One way outgoing owners can manage the handing over control, says Hunter, may be to set up a trust. A trust is a legal relationship created when the ownership of certain assets are transferred to another person or company (the trustee). The trustee then manages and administers those assets in the best interests of those involved.
“The control point comes up immediately because when you create the trust, if you’re using those sorts of structures to take assets out of your own name as part of a succession planning exercise, then you’ve got to be comfortable with the idea you’re giving up personal control of them,” he adds.
The founder can offer guidance through a letter of wishes but will have no legal ownership of the assets.
Using a trust and choosing a trustee may be just one part of the succession planning process.
“You may well need asset and wealth managers, you’ll most certainly need good accountants and lawyers too,” says Hunter.

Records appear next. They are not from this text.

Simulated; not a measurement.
{"formula": "Rb3TlNp3S8", "space_group": "R-3m", "property": "band gap", "method": {"name": "HSE06, without phonons or spin–orbit coupling", "program": "dft", "known_error": "We have no test on such magnets, and in our tests on four magnetic dioxides of actinides HSE06 missed the measured gap by 0.3 eV on average."}, "notes": ["The least direct gap is taken within one spin.", "Spin–orbit coupling, which is left out, may narrow or close this gap.", "In our tests on 202 insulators with thallium, it took 0.15 eV off the gap in the median, and up to 1.0.", "HSE06's band edges were sought on its k-mesh, at points where the ground state's bands lie at or near their edges, and where its own levels pointed to a narrower gap. So a place that symmetry doesn't fix is usually taken from those bands, and is only rough.", "HSE06 with spin–orbit coupling isn't set up here for magnets.", "Coordinates of k are in the reciprocal axes of the conventional cell.", "The remaining notes are on the crystal's structure and ground state.", "A partly filled 5f shell has several states in r²SCAN, and a calculation can end in one that is up to 0.1 eV per atom above the lowest, with another gap and another ranking of the magnetic orders.", "The ground state's moments on neptunium are the spins alone, without the orbital moments that spin–orbit coupling brings. The real moments on neptunium, and their order, may be quite different, or they may vanish.", "r²SCAN puts the filled 5f levels of neptunium too high and the empty ones too low, so the real gap may be much wider than r²SCAN's.", "r²SCAN+rVV10 can choose the wrong magnetic order, or give one to a crystal that really has none."], "caution": "Some of these results are doubtful; see the notes after them.", "structure": {"cell": {"a": 8.292, "c": 22.342}, "sites": [["Rb", "9d", 0.5, 0, 0.5], ["Tl", "3a", 0, 0, 0], ["Np", "9e", 0.5, 0, 0], ["S", "6c", 0, 0, 0.2673], ["S", "18h", 0.1494, 0.8506, 0.6025]], "relaxed_in": "r²SCAN+rVV10", "starting_structure": "a calculated one from the Alexandria database"}, "values": {"band_gap_eV": 0.82, "gap_type": "between opposite spins", "valence_top_at": "near k = (0.33, 0.38, 0.13)", "conduction_bottom_at": "zone-boundary point k = (0.5, 0, 0.5)", "least_direct_gap_eV": 0.88, "least_direct_gap_at": "zone-boundary point k = (0, 0.5, 1)", "band_gap_with_spin_orbit_eV": null}, "ground_state": {"method": "r²SCAN+rVV10", "program": "dft", "energy_above_hull_meV_per_atom": 68, "band_gap_eV": 0.3, "magnetic_order": "ferromagnetic", "kind_of_order_is_decided_in_this_method": false}, "notes_on_the_results": {"notes": ["The valence top is in the minority spin, and the conduction bottom in the other.", "HSE06's state is the lower of two that were found with the d or f orbitals filled differently, by 10 meV per atom.", "The remaining notes are on the crystal's structure and ground state.", "The magnetic order is undecided, since the runs disagree on how the lowest states rank.", "The magnetic order is in doubt, since the runs that ranked the orders may have filled the orbitals differently."]}, "run_times": {"this_property": ["HSE06 single point with band energies, 2 runs (15 atoms, 16 k-points, bands at 6 k-points, spin-polarised): 13 to 21 min each on 16 vCPUs (Intel Xeon).", "PBEsol+U single point, 2 runs (15 atoms, 9 k-points, spin-polarised): 39 to 85 s each on 4 vCPUs (Intel Xeon).", "PBEsol+U search for the lowest filling of the orbitals (15 atoms, 9 k-points, spin-polarised, light settings): 8.5 min on 4 vCPUs (Intel Xeon).", "Together these used 9.7 vCPU-hours."]}}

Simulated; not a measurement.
{"formula": "FeCo2Zn", "space_group": "P4/mmm", "property": "Bader charges", "method": {"name": "r²SCAN, with Bader's analysis of the density", "program": "our DFT code", "known_error": "In our tests on over 100 crystals, our DFT code's and VASP's mean charges of an element differed by 0.01 e in the median, and by about 0.3 e at most, in perchlorates, where our DFT code's match a calculation with all the electrons."}, "notes": ["A Bader charge is not an oxidation state: in a salt it's usually smaller, and in an alloy it also counts how the atoms share the space.", "Our own script averages the atoms' charges, and gives any maximum of the density on a bond between two like atoms of a non-metal or metalloid to those atoms.", "Electrons between the atoms, as in an electride, count as an atom's unless the density has a maximum there.", "The remaining notes are on the crystal's structure and ground state.", "r²SCAN puts the magnetic metals Cr, Fe and Co too low in energy beside many of their compounds, so one that has been made can seem unstable, most of all where that element is among its competing phases.", "r²SCAN can give a metal moments that are too large, or that the real one lacks, and can choose the wrong order."], "structure": {"cell": {"a": 2.856, "c": 5.672}, "sites": [["Fe", "1a", 0, 0, 0], ["Co", "2h", 0.5, 0.5, 0.2391], ["Zn", "1b", 0, 0, 0.5]], "relaxed_in": "r²SCAN", "starting_structure": "a calculated one from the Alexandria database"}, "values": {"mean_charges_e": {"Fe": 0.31, "Co": -0.19, "Zn": 0.07}, "mean_basin_volumes_Å3": {"Fe": 10.7, "Co": 11.9, "Zn": 11.7}}, "ground_state": {"method": "r²SCAN", "program": "our DFT code", "energy_above_hull_meV_per_atom": 57, "magnetic_order": "antiferromagnetic"}, "run_times": {"this_property": ["Our DFT code, r²SCAN single point with Bader charges (8 atoms, 2,312 k-points, spin-polarised): 17 s on 16 vCPUs (AMD EPYC)."]}}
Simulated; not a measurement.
{"formula": "BaCoGa3", "space_group": "Pm-3m", "property": "magnetic ground state among collinear orders", "method": {"name": "r²SCAN", "program": "dft", "known_error": "On metals of V to Ni other than oxides and halides in our tests, it told rightly whether a magnet has a net moment or is an antiferromagnet in 82 of 96, made strong magnets' net moments 14% too large on average, and gave moments to 13 of 22 that have no magnetic order. Its competing phases and elements may have used any of our builds. Put on one zero, their energies agreed within 0.13 meV per atom in nine of ten, but about one magnetic run in fifty ended in another state."}, "notes": ["The moments are spins alone, and a site's is that within a sphere whose radius is about 0.4 of its atom's shortest bond.", "r²SCAN puts the magnetic metals Cr, Fe and Co too low in energy beside many of their compounds, so one that has been made can seem unstable, most of all where that element is among its competing phases.", "Plain r²SCAN's moments in the antiferromagnetic metals that we tested were about right where the measured ones are large, but 1 to 2 μB too high where those are about 2 μB or less. Plain r²SCAN also gives moments, small or large, to many metals that have no magnetic order."], "caution": "Some of these results are doubtful; see the notes after them.", "structure": {"cell": {"a": 4.681}, "sites": [["Ba", "1a", 0, 0, 0], ["Co", "1b", 0.5, 0.5, 0.5], ["Ga", "3c", 0, 0.5, 0.5]], "relaxed_in": "r²SCAN", "starting_structure": "a calculated one from the Alexandria database"}, "values": {"magnetic_order": "antiferromagnetic", "kind_of_order_is_decided_in_this_method": true, "net_moment_μB_per_formula_unit": 0.0, "site_moments_μB": {"Co": [0.58, -0.58]}, "list_of_orders": [{"order": "the ground state's order (spins opposed in 1/3 of the Co–Co pairs at 4.68 Å)", "energy_meV_per_magnetic_atom": -10.2}, {"order": "no moments", "energy_meV_per_magnetic_atom": 0}]}, "ground_state": {"method": "r²SCAN", "program": "dft", "energy_above_hull_meV_per_atom": 96}, "notes_on_the_results": {"notes": ["By their coarse meshes of k-points, the list's energies can be several meV off.", "Spins are opposed in 1/3 of the Co–Co pairs at 4.68 Å and in 2/3 at 6.62 Å. The spins form alternating (100) layers, 4.7 Å apart. Only some starts reach its moments, and DFT often gives such a metal moments that the real one lacks, so this one's may not be real.", "This is the lowest state found from seven collinear starts. The list's distances and energies, per Co, are from rougher runs with fewer k-points, on the structure relaxed from parallel spins. With the full k-points, and relaxed only where that promised a gain, this state lies 6.4 meV per Co below the state without moments. Relaxing this order promised next to no gain, so its structure is the one to which the parallel start relaxed."]}}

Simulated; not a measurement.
{"formula": "CaAuAl4", "space_group": "Cmcm", "property": "Bader charges", "method": {"name": "r²SCAN, with Bader's analysis of the density", "program": "our DFT code", "known_error": "In our tests on over 100 crystals, our DFT code's and VASP's mean charges of an element differed by 0.01 e in the median, and by about 0.3 e at most, in perchlorates, where our DFT code's match a calculation with all the electrons."}, "notes": ["Sites are numbered by element in the order of the structure's list, and are given only where an element's atoms differ by 0.05 e or more.", "A Bader charge is not an oxidation state: in a salt it's usually smaller, and in an alloy it also counts how the atoms share the space.", "Our own script averages the atoms' charges, and gives any maximum of the density on a bond between two like atoms of a non-metal or metalloid to those atoms.", "Electrons between the atoms, as in an electride, count as an atom's unless the density has a maximum there.", "The values leave out spin–orbit coupling."], "structure": {"cell": {"a": 4.237, "b": 15.651, "c": 6.945}, "sites": [["Ca", "4c", 0, 0.3776, 0.25], ["Au", "4c", 0, 0.7272, 0.25], ["Al", "4a", 0, 0, 0], ["Al", "4c", 0, 0.5658, 0.25], ["Al", "8f", 0, 0.1779, 0.054]], "relaxed_in": "r²SCAN", "starting_structure": "a calculated one from the Alexandria database"}, "values": {"mean_charges_e": {"Ca": 1.31, "Au": -3.64, "Al": 0.58}, "charges_of_unlike_sites_e": {"Al1": -0.27, "Al2": 0.27, "Al3": 1.16}, "mean_basin_volumes_Å3": {"Ca": 13.7, "Au": 36.2, "Al": 16.3}}, "ground_state": {"method": "r²SCAN", "program": "our DFT code", "energy_above_hull_meV_per_atom": 56, "magnetic_order": "none"}, "run_times": {"this_property": ["Our DFT code, r²SCAN single point with Bader charges (12 atoms, 384 k-points): 23 s on 4 vCPUs (AMD EPYC)."]}}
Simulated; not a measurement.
{"formula": "MgSe", "space_group": "P6_3/mmc", "property": "effective masses", "method": {"name": "r²SCAN without spin–orbit coupling or phonons, as the bare bands' conductivity masses, averaged over each edge's carriers at 300 K", "program": "The DFT code and BoltzTraP2 26.3.1", "known_error": "In our tests against HSE06 with spin–orbit coupling, r²SCAN's mean masses were 8% off for the electrons of 12 semiconductors and 13% off for the holes of nine, which were mostly too light."}, "notes": ["A carrier's mass is the harmonic mean over directions.", "The distance to the next band is the least at one k-point, among the states within 0.1 eV of the edge.", "Spin–orbit coupling splits a degenerate valence top, and can make the holes' density-of-states mass lighter.", "The remaining notes are on the crystal's structure and ground state.", "The gap in r²SCAN is typically 20 to 30% too narrow, by our tests."], "caution": "The crystal's structure or ground state is in some doubt; see the notes after the results.", "structure": {"cell": {"a": 3.846, "c": 6.416}, "sites": [["Mg", "2a", 0, 0, 0], ["Se", "2c", "1/3", "2/3", 0.25]], "relaxed_in": "r²SCAN", "starting_structure": "a calculated one from the Alexandria database"}, "values": {"electron_mass_mₑ": 0.38, "electron_masses_by_direction_mₑ": {"in the ab plane": 0.44, "along c": 0.29}, "electron_density_of_states_mass_mₑ": 0.6, "effective_density_of_conduction_states_at_300_K_per_cm3": 1.2e+19, "conduction_bottom_at": "K", "distance_to_the_next_conduction_band_eV": 3.96, "hole_mass_mₑ": 1.4, "hole_masses_by_direction_mₑ": {"in the ab plane": 1.2, "along c": 2.6}, "hole_density_of_states_mass_mₑ": 3.1, "effective_density_of_valence_states_at_300_K_per_cm3": 1.4e+20, "valence_top_at": "Γ", "distance_to_the_next_valence_band_eV": 0.0}, "ground_state": {"method": "r²SCAN", "program": "dft", "energy_above_hull_meV_per_atom": 24, "magnetic_order": "none"}, "notes_on_the_results": {"notes": ["Two bands meet at the valence top.", "The remaining notes are on the crystal's structure and ground state.", "The crystal lies 24 meV per atom above another structure of this formula, one from the Materials Project in space group P6_3mc.", "Another structure of this formula, a measured one (COD 9008673) in space group Fm-3m, lies 12 meV per atom below the crystal."]}, "run_times": {"this_property": ["r²SCAN single point with band energies, 6 runs (4 atoms, 144 k-points): from 5 s (bands at 64 k-points) to 9 s (bands at 320 k-points) on 4 vCPUs (AMD EPYC), summing to 40 s.", "BoltzTraP2, band interpolation and Boltzmann transport (4 atoms, 6 bands, 531 irreducible k-points): 85 s on 4 vCPUs (Intel Xeon).", "Together these used 8.3 vCPU-minutes."]}}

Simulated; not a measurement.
{"formula": "Sr2WN3", "space_group": "P-1", "property": "band gap", "method": {"name": "HSE06, without phonons or spin–orbit coupling, but for the values that name the coupling", "program": "dft", "known_error": "In our tests on 150 semiconductors to which it gave 1 to 4 eV, HSE06 missed the measured gap by 0.3 eV on average, and was up to about 1 eV too narrow in ionic ones."}, "notes": ["HSE06's band edges were sought on its k-mesh, at points where the ground state's bands lie at or near their edges, and where its own levels pointed to a narrower gap. So a place that symmetry doesn't fix is usually taken from those bands, and is only rough.", "The change that spin–orbit coupling makes to the gap is from HSE06 made self-consistent with it.", "Coordinates of k are in the reciprocal axes of the conventional cell."], "structure": {"cell": {"a": 5.939, "b": 6.154, "c": 6.884, "alpha": 72.69, "beta": 68.51, "gamma": 63.92}, "sites": [["Sr", "2i", 0.0822, 0.1923, 0.1815], ["Sr", "2i", 0.3457, 0.5648, 0.2892], ["W", "2i", 0.3482, 0.0629, 0.6935], ["N", "2i", 0.0988, 0.3662, 0.7548], ["N", "2i", 0.3129, 0.9036, 0.4917], ["N", "2i", 0.4106, 0.829, 0.9239]], "relaxed_in": "r²SCAN", "starting_structure": "a guess, made by putting other elements into another crystal's structure, and relaxing or resizing it with learned potentials"}, "values": {"band_gap_eV": 1.71, "gap_type": "indirect", "valence_top_at": "near k = (0, 0.24, −0.39)", "conduction_bottom_at": "near k = (0.04, −0.29, 0.19)", "least_direct_gap_eV": 1.75, "least_direct_gap_at": "near k = (0.03, −0.3, 0.21)", "band_gap_with_spin_orbit_eV": 1.72, "least_direct_gap_with_spin_orbit_eV": 1.76}, "ground_state": {"method": "r²SCAN", "program": "dft", "energy_above_hull_meV_per_atom": 31, "band_gap_eV": 1.15, "band_gap_with_spin_orbit_eV": 1.16, "magnetic_order": "none"}, "notes_on_the_results": {"notes": ["At their nearest, the two edges' k-points lie 0.22 Å⁻¹ apart."]}, "run_times": {"this_property": ["HSE06 single point with band energies, 2 runs (12 atoms): 23 s (3×3×3 k-mesh, bands at 3 k-points) and 28 s (80 k-points, bands at 7 k-points) on 16 vCPUs (AMD EPYC).", "HSE06+SOC single point with band energies (12 atoms, 3×3×3 k-mesh, bands at 3 k-points): 2.1 min on 16 vCPUs (AMD EPYC).", "Together these used 48 vCPU-minutes."]}}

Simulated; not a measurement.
{"formula": "YMoC2", "space_group": "Pnma", "property": "surface energy and work function", "of": {"face": "(1 0 1)", "termination": "Y, with C at 0.20 Å and Y at 0.88 Å beneath it as cut"}, "method": {"name": "r²SCAN on a slab", "program": "dft", "known_error": "In our r²SCAN tests, work functions were 0.2 eV too low on average and up to 0.7 (37 faces of 16 crystals), and five elements' mean surface energies within 21% of measurement; compounds' are untested."}, "notes": ["The surface stress is rough: in our test on one face of a metal, it went from 0.8 to 1.9 N/m with the mesh and the thickness.", "The cut breaks 24.2 Y–C (2.46 to 2.62 Å), 24.2 Y–Mo (3.21 to 3.39 Å), 9.7 Y–Y (3.56 Å) and 4.8 Mo–C (2.03 Å) bonds per nm², for the two new faces together.", "The slab is bare and stoichiometric. A learned potential (PET-OMat) chose its cut and starting positions, from which r²SCAN relaxed it. A reconstruction may have been missed, and no other thickness was tried."], "caution": "Some of these results are doubtful; see the notes after them.", "structure": {"cell": {"a": 5.704, "b": 3.394, "c": 10.758}, "sites": [["Y", "4c", 0.0873, 0.25, 0.1378], ["Mo", "4c", 0.4011, 0.25, 0.8897], ["C", "4c", 0.1573, 0.25, 0.7526], ["C", "4c", 0.221, 0.25, 0.4821]], "relaxed_in": "r²SCAN", "starting_structure": "a calculated one from the Materials Project", "slab": {"atoms": 48, "thickness_A": 15.1, "surface_cell": {"a": 3.39, "b": 12.18, "gamma": 90.0}}}, "values": {"surface_energy_J_per_m2": 1.64, "work_function_eV": 2.64, "tensile_surface_stress_averaged_over_directions_N_per_m": -3.3, "outer_atoms_move_out_from_slab_middle_A": {"Y": -0.2}}, "ground_state": {"method": "r²SCAN", "program": "dft", "energy_above_hull_meV_per_atom": 29, "magnetic_order": "none"}, "notes_on_the_results": {"notes": ["Relaxing forms new C–C bonds of 1.42 Å.", "It moves C atoms by up to 1.2 Å, so the values are of a face that has rearranged, and may no longer end as it was cut."]}, "run_times": {"this_property": ["The learned potential PET-OMat, first guess at the structure, which DFT may not use (16 atoms): 11 s on 4 vCPUs (AMD EPYC).", "The learned potential PET-OMat, screening and relaxations of candidate slabs, 3 runs (at most 112 atoms): from 26 s (1 face) to 4.2 min (14 faces) on 16 vCPUs, summing to 5.8 min.", "r²SCAN relaxation in a fixed cell (48 atoms, 33 k-points, cell with vacuum, 7 steps): 4 s on one H100 GPU.", "r²SCAN relaxation in a fixed cell, 2 runs (cell with vacuum): 18 s (16 atoms, 77 k-points, 6 steps) and 85 s (32 atoms, 44 k-points, 8 steps) on 16 vCPUs (AMD EPYC).", "r²SCAN single point (48 atoms, 80 k-points, cell with vacuum): 4 s on one H100 GPU.", "r²SCAN single point, 2 runs (16 atoms): 44 s (1,120 k-points) and 2.0 min (1,040 k-points) on 4 vCPUs (Intel Xeon).", "r²SCAN single point, 3 runs: from 18 s (16 atoms, 160 k-points, cell with vacuum) to 59 s (32 atoms, 96 k-points, cell with vacuum) on 16 vCPUs, summing to 98 s.", "Together these used 2.6 vCPU-hours and 8 s of an H100.", "These runs were for 3 cuts of its faces together."]}}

A solid advisory team can help develop and assess different strategies, weigh scenarios for selling and allocating assets, if this is the direction a family business owner is going, and support the former head of the business through the emotional elements.
In the case of many family businesses, the succession planning team will include relatives.
“You can only bring the best advice if you’re properly sitting down to make a plan for how the succession is going to work,” adds Hunter.
A team of advisors can also assist in valuing the company in terms of how the timing of a transfer could affect the company’s worth and how it can be broken into pieces in the event the next generation doesn’t want to move forward.
“Not every business is going to neatly enable itself to transition itself to every generation,” adds Hunter. “Sometimes there are no mechanisms and the best thing to do is to achieve a good sale at the right time.”
Perhaps the most critical element to keep in mind when setting up a succession plan is to see it as an evolving blueprint, one that should be documented at every stage.
“You can’t do this exercise once and leave it,” says Hunter. “If you’ve got a big, complex business family you should, at least every five years, come back and make sure it’s still meeting your goals.”
Nicholson agrees, adding that revisiting the succession plan with an eye towards the future and the flexibility promised by a changing leadership can offer fresh new ways to look at the company’s future.
“This should not be rushed,” he says. “But it is important the next generation have a proper sense of ownership – either to maintain a winning status quo, or to find fresh ways of reinvigorating the firm.”